Sunday, April 27, 2008

Fitzgerald: Qur'anic science

"A prominent cleric, Sheikh Youssef al-Qaradawy, said modern science had at last provided evidence that Mecca was the true centre of the Earth; proof, he said, of the greatness of the Muslim "qibla" - the Arabic word for the direction Muslims turn to when they pray....The meeting in Qatar is part of a popular trend in some Muslim societies of seeking to find Koranic precedents for modern science." -- from this article

Mecca is the center of the universe because it is the most important city on earth, because that is where Muhammad got his revelatory start, and -- there is no Muslim Galileo, just as there is no Muslim William Wilberforce or Muslim Mozart or Muslim Leonardo or Muslim Shakespeare -- the earth is the center of the universe.It's the hometown of Muhammad, uswa hasana, al-insan al-kamil. It's where the uncreated and immutable text of Islam first began to be revealed to Muhammad, Mecca's most famous native son. It's the cynosure of all Muslim eyes, the center of all Muslim hopes and dreams.
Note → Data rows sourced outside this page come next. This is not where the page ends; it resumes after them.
First-principles data

We ran DFT (PBEsol) on AgCuGeS3 (space group P1) and found that its energy of mixing from Cu2GeS3 and Ag2GeS3 in the Imm2 structure is -0.640 meV/atom.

[r²SCAN] tetragonal ZrMn2Ga5 (I4/mmm): mean Bader charge (Zr) = 1.27 e, mean Bader charge (Mn) = 0.31 e, mean Bader charge (Ga) = -0.38 e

Calculated properties

Formula, Symmetry, Theory, Result
Hg1 Te2 Zn1, "Pna2_1, #33", r²SCAN + spin-orbit coupling, valence spin splitting 0.00 meV; conduction spin splitting 0.00 meV; conduction spin splitting coefficient α 0.49 eV Å
Ba2 O6 Pt1 Zr1, "Fm-3m, #225", r²SCAN + spin-orbit coupling, valence spin splitting 0.00 meV; valence spin splitting coefficient α 0.00 eV Å; conduction spin splitting 0.00 meV; conduction spin splitting coefficient α 0.00 eV Å
C10H11ClN2O2S, P-1, r²SCAN + spin-orbit coupling, valence spin splitting 0.00 meV; valence spin splitting coefficient α 0.00 eV Å; conduction spin splitting 0.00 meV; conduction spin splitting coefficient α 0.00 eV Å
Br6 In3 Na2 Rb1, "C2/m, #12", r²SCAN + spin-orbit coupling, valence spin splitting 0.00 meV; valence spin splitting coefficient α 0.00 eV Å; conduction spin splitting 0.00 meV; conduction spin splitting coefficient α 0.00 eV Å
Mg2 N4 P1 Sc1, "Pmn2_1, #31", r²SCAN + spin-orbit coupling, valence spin splitting 5 meV; conduction spin splitting 0.00 meV
F5 K1 Mg1 Tl2, "Immm, #71", r²SCAN + spin-orbit coupling, valence spin splitting 0.00 meV; valence spin splitting coefficient α 0.00 eV Å; conduction spin splitting 0.00 meV; conduction spin splitting coefficient α 0.00 eV Å
cesium heptafluoroxenate (CsXeF7), "P2_13, #198", r²SCAN + spin-orbit coupling, valence spin splitting 2 meV; conduction spin splitting 18 meV; conduction spin splitting coefficient α 0.08 eV Å
Fr1 La2 Li1 O4, "Cmcm, #63", r²SCAN + spin-orbit coupling, valence spin splitting 0.00 meV; valence spin splitting coefficient α 0.00 eV Å; conduction spin splitting 0.00 meV; conduction spin splitting coefficient α 0.00 eV Å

| crystal | space group | case | functional | remark | result |
|---|---|---|---|---|---|
| CeNb3O9 | Pmma, no. 51 | - | r²SCAN | - | formation energy -3.1 eV per atom |
| SrGeO3 | P-1, no. 2 | - | HSE | - | net magnetic moment 0.0 μB per atom |
| HgSc2Hf2N3 | P6_3/mmc, no. 194 | (10-12) face | LDA | - | work function 3.6 eV |
| BaAu2Sn | P63/mmc | - | r²SCAN | - | volume 28 Å³ per atom |
| Zn8Ga4TaSb3N16 | P1, no. 1 | (1 -1 0) face | r²SCAN | may be polar | surface energy 1.5 J/m² |
| Na2Sr7O8 | P-3m1, no. 164 | - | r2SCAN+rVV10 | - | theoretical band gap 3.4 eV |
| ScNbFeAl3 | R3m, no. 160 | - | r²SCAN | - | largest atomic moment 2.60 μB; magnetisation 0.45 T; size of the spin polarisation at Fermi level 23 %; lead of parallel spins over the best other order 4 meV per magnetic atom |
| MnFe2B3 | Cmcm | - | r²SCAN | - | shear modulus 182 GPa; Young's modulus 434 GPa |
| GaAl2N3 | P61 | (11-21) surface | r²SCAN | may be polar | surface energy 2.7 J/m² |
| BaBeTe2 | I-42d | (110) surface | r2SCAN+rVV10 | - | ionization potential 4.0 eV |
| LiCuCdGeS4 | I-4, no. 82 | - | r²SCAN | - | shear modulus 23 GPa; Young's modulus 61 GPa |
| CsIn3Br6 | Pnnm, no. 58 | - | r2SCAN+rVV10 | - | formation energy -1.1 eV per atom |
| KYCdTe3 | Cmcm | - | HSE | - | volume 35 Å³ per atom |
| Na3C2As | P3m1, no. 156 | - | r²SCAN | - | net magnetic moment 0.0 μB per atom |
| o-Ni4B3 | - | (0 1 3) face, treated as non-magnetic | GGA-PBEsol | - | work function 5.2 eV |
| K2BaO2 | P-3m1, no. 164 | - | r2SCAN+rVV10 | - | density 3.96 g/cm³; cohesive energy 3.77 eV/atom |
| W9FeAl | Cmmm, no. 65 | - | r²SCAN | - | volume 15 Å³ per atom |
| LiAl7O2N6 | P2/m, no. 10 | - | r²SCAN | - | theoretical band gap 4.5 eV |
| NaLi2Al3Sb2Te2Br2 | Pmc21 | - | r²SCAN | - | electronic permittivity by r2SCAN 5.42 |
| La4Al3O10 | I4/mmm, no. 139 | - | r²SCAN | - | bulk modulus 195 GPa |
| LiNiAl2 | Fm-3m, no. 225 | (2 1 0) face, treated as non-magnetic | r²SCAN | - | work function 3.4 eV |
| Ba5O4 | I4/m, no. 87 | - | r²SCAN | - | theoretical band gap 0.0 eV |
| Nd2MgGeO6 | P2_1/c, no. 14 | - | HSE | 4f levels left out | theoretical least direct gap 6.69 eV |
| Ti6GaC | R-3, no. 148 | - | r²SCAN | - | shear modulus 61 GPa; Young's modulus 158 GPa |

DFT results

[HSE06 hybrid DFT] zircon-type hafnium orthosilicate, As_i diffusion, charge state -1: migration energy barrier along the [0 0 1] direction = 0.74 eV
[r2SCAN meta-GGA] Ag (Fm-3m), He migration by the interstitial mechanism, fcc: 3D migration barrier = 0.14 eV
[r2SCAN meta-GGA] Ge (Fd-3m), He migration by the interstitial mechanism, diamond-cubic, charge 0: 3D migration barrier = 0.62 eV
[CCSD(T) embedded in RPA+] In2O3, Na migration by the interstitial mechanism, bixbyite, charge +1 (remark: this method missed its lab check): 3D migration barrier = 1.19 eV
[RPA+ on r²SCAN's orbitals] zinc-blende cadmium(II) telluride, O_i diffusion, charge state 0 (remark: this method missed its lab check): 3D migration barrier = 0.98 eV
[HSE06 on a learned potential's paths] pyrochlore lutetium dititanate, Lu vacancy diffusion, ion charge: 3, path: the easiest: E_mig = 2.04 eV
[r²SCAN+rVV10 on a learned potential's paths] CaSn4Se5 (#71), Ca vacancy diffusion, ion charge: 2, path: the easiest: E_mig = 1.20 eV
[RPA+ on r²SCAN's orbitals] Y2O3, O migration by the vacancy mechanism, bixbyite, charge +2 (remark: not checked against measurements): migration energy for a next-nearest-neighbour jump of 2.93 Å = 1.23 eV
[CCSD(T) embedded in RPA+] rhombohedral lithium metatantalate, Cl_i diffusion, charge state +1 (remark: this method missed its lab check): 3D migration barrier = 0.98 eV
[HSE06 hybrid DFT] zinc-blende boron monoarsenide, diffusion of the P_As-V_As complex, charge state -1, unpaired electrons: 2 (remark: In r2SCAN the search met a form with two or more host atoms on other elements' sites, 4.1 eV under the path's top): 3D migration barrier = 6.40 eV, maximum saddle-point energy of jumps in which the solute moves = 6.40 eV
[CCSD(T) embedded in RPA+] SiC, Ru migration by the interstitial mechanism, 4H, charge 0 (remark: this method missed its lab check): E_mig (within the (0 0 1) plane) = 1.86 eV
[HSE06 hybrid DFT] zinc-blende ZnSe, diffusion of the S_Se-V_Se complex, charge state 0: 3D migration barrier = 2.57 eV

| crystal | space group | system | expt. | functional | remark | result |
|---|---|---|---|---|---|---|
| ZrTiSi4 | Amm2 | - | - | r2SCAN | - | density 4.49 g/cm³; ΔE vs. competing phases 11 meV per atom; cohesive energy E_c 5.43 eV per atom; density of states at the Fermi level 0.19 per eV per atom |
| alpha-plumbous oxide | - | - | band gap = 1.96 eV (α, direct) | HSE06 | - | calculated energy gap 1.86 eV |
| Cu2NiMn3O8 | P4332 | (100) surface, on: cation | - | r2SCAN+U | - | E_ads(CO) on a metal or metalloid ion -1.03 eV; E_ads(H2O) on a metal or metalloid ion -0.71 eV; relative energy of adsorption ΔE_ad(CO) − ΔE_ad(H2O) at a surface metal or metalloid ion -0.33 eV |
| AlBr6Ir | C2, no. 5 | - | - | the study of doping limits (r2SCAN+rVV10, against HSE06's band edges) | - | E_pin(p-type) − E_VBM -1.07 eV; E_C − E_F at the n-type doping limit 0.68 eV |
| CsLiO4PRb | Pnma, no. 62 | - | - | r2SCAN | - | volume 17.3 Å³ per atom |
| O4VZn2 | Imma, no. 74 | - | - | r2SCAN+U | - | G 63 GPa; tensile modulus 168 GPa |
| Zn4B6O12Se | I-43m | - | - | r2SCAN | - | r2SCAN-calculated ε_inf 3.35 |
| CuLiO8Pr4 | Cmmm, no. 65 | neutral O vacancy | - | r2SCAN | unsure; 4f moments left out | vacancy-induced change in total magnetic moment 0.00 μ_B |
| A15 elemental iron | - | - | Fe (Im-3m): bulk modulus = 160 GPa (approximate) | r2SCAN | - | bulk modulus B 167 GPa |
| CsHf2N3 | P-3m1, no. 164 | - | - | r2SCAN | - | net magnetic moment μ 0.00 μ_B/atom |
| Al16Co7Ti6 | Fm-3m, no. 225 | (331) surface plane | - | r2SCAN | - | surface energy γ 2.09 J m⁻² |
| Al2Cu3Sr | Pnma, no. 62 | - | - | r2SCAN | - | volume 17.9 Å³ per atom |
| InN6Re3 | P3_1, no. 144 | - | - | r2SCAN | - | density 10.65 g/cm³; ΔE vs. competing phases 5 meV per atom; cohesive energy E_c 5.53 eV per atom |
| Na2NbO6Ru | I2_12_12_1, no. 24 | - | - | r2SCAN | - | volume 13.5 Å³ per atom |
| Ge7Hf6Se7 | Amm2, no. 38 | - | - | r2SCAN | - | volume 19.6 Å³ per atom |
| Cd12Hg5S12Se6Sn | Cm, no. 8 | - | - | r2SCAN | - | r2SCAN-calculated ε_inf 6.82 |
| Be2Ni3 | I4/mmm, no. 139 | (105) surface plane | - | RPBE | - | ΔE_H (RPBE) -0.61 eV; adsorption energy of OH calculated with the RPBE functional -0.65 eV; energy of adsorption of H minus that of OH using the Hammer–Hansen–Nørskov revised PBE (RPBE) functional 0.04 eV |
| AlAs2LiSeSr2 | P2/m, no. 10 | - | - | r2SCAN | - | bulk modulus B 49 GPa |
| BiF36Na6Nb5 | P1, no. 1 | - | - | optB86b-vdW | - | volume 14.6 Å³ per atom |
| H6N4O13 | P2_1, no. 4 | - | - | HSE06 | - | calculated min. direct gap 4.88 eV |
| Hf31O64Ru | Cm, no. 8 | - | - | r2SCAN | the magnetic order is undecided | maximum local magnetic moment 1.14 μ_B; magnetic polarization J 0.02 T |
| Hf6NiTe8 | R-3, no. 148 | (10-11) surface plane, spin-unpolarized | - | r2SCAN | - | surface energy γ 0.26 J m⁻² |
| B4Re3 | P-3m1, no. 164 | - | - | r2SCAN | - | G 266 GPa; tensile modulus 641 GPa |
| GeMn2O12Si4 | C2, no. 5 | - | - | r2SCAN+U+rVV10 | - | maximum local magnetic moment 4.18 μ_B; magnetic polarization J 0.00 T; energy change from FM to the most stable non-FM ordering -5 meV per magnetic atom |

Compound & Space group & Theory & Formation energy [eV per atom] \\
\hline
PtSTe & F-43m & r2SCAN meta-GGA & -0.4 \\
pseudobrookite-type Sc₂TiO₅ & - & r2SCAN meta-GGA & -3.7 \\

Now that the more than ten trillion dollars Muslim members of OPEC have received since 1973 alone, or a hundred billion of it at least, has been deployed as the Money Weapon, and now that millions of Muslims have been permitted to settle deep behind what they have taught to regard as enemy lines, within the countries of Western Europe, Muslims are busy making demands, putting pressure, and even uttering such outlandish nonsense as this, for one reason: because they feel strong enough to do so -- that is, because they can.

Muslims are touchingly aware, even as they outwardly express other, more triumphalist notions, that Muslim societies have been, from every point of view, failures -- failures in their encouragement of despotisms, failures in the inshallah-fatalism that underlies economic stasis, failures in their societies, where both women and non-Muslims are subject to unequal and intolerable treatment.

And among those many failures, there is the dreamy belief that there was once a "Golden Age of Islamic Science," its achievements greatly exaggerated, with no recognition of how much was simply taken, lock, stock, and algebra-gunpowder-and-printing barrel, from India and from China, and claimed for Islam and for Muslims.

When one looks at the non-orthodox beliefs of, say, ar-Razi (Rhazes), one realizes that many of those in lands under Islamic rule whose achievements are now celebrated were not Muslims but Arabic-using Christians and Jews, or new converts who were only one generation, or possibly two, away from a Christian or Jewish milieu. Much that has been described as "Islamic science" or "science under Islam" took place despite, not because of, Islam, which in spirit and letter is opposed to free and skeptical inquiry, and unlike Western Christendom, has remained so opposed, and will always do so. Muslims do not want to recognize the failures, the absence of achievement in science, after the first few hundred years of Muslim conquests. Nor do they wish to recognize that the end of the period of scientific achievement in Dar al-Islam can be linked to the mass conversions in lands conquered by Muslims that inexorably brought about a change from a largely non-Muslim to a largely Muslim population. Islam discourages the very attitudes that the enterprise of modern science most requires. And there is no solution for this, except either to forego participation in that worldwide enterprise, or to limit the power of Islam over the minds of its adherents, and its role in their lives.

The desperate attempt to read into the Qur'an all kinds of modern developments in science reflects this felt inferiority -- behind all the Muslim bluster about "Islamic science" or, in George Saliba's version, "Arabic science" (which means, or should mean, science as conducted by those who, whether Muslim or not, used Arabic as their main language). Since Islam encourages the habit of mental submission, the number of those who believe in conspiracy theories, and in crackbrain theories of every kind, are not merely present, as they are in all societies, but in fact far outnumber the handful of those whom we might recognize as fellow inhabitants of something like the same mental universe that all the rest of us inhabit. These crackbrain theorists locate in some vague Qur'anic phrase now all of vulcanology, and now, in another phrase, all of Mandelbrot's fractals, and over here, in this phrase, we can find Muhammad setting out the double-helix in all of its Mill-Hill glory. No need for Watson, Crick, Maurice Wilkins, or Rosalind Franklin to come along. It was there, all of it, already, in some phrase in the Qur'an, if only poor naked forked Infidel man had known where to look. But he didn't, the dope.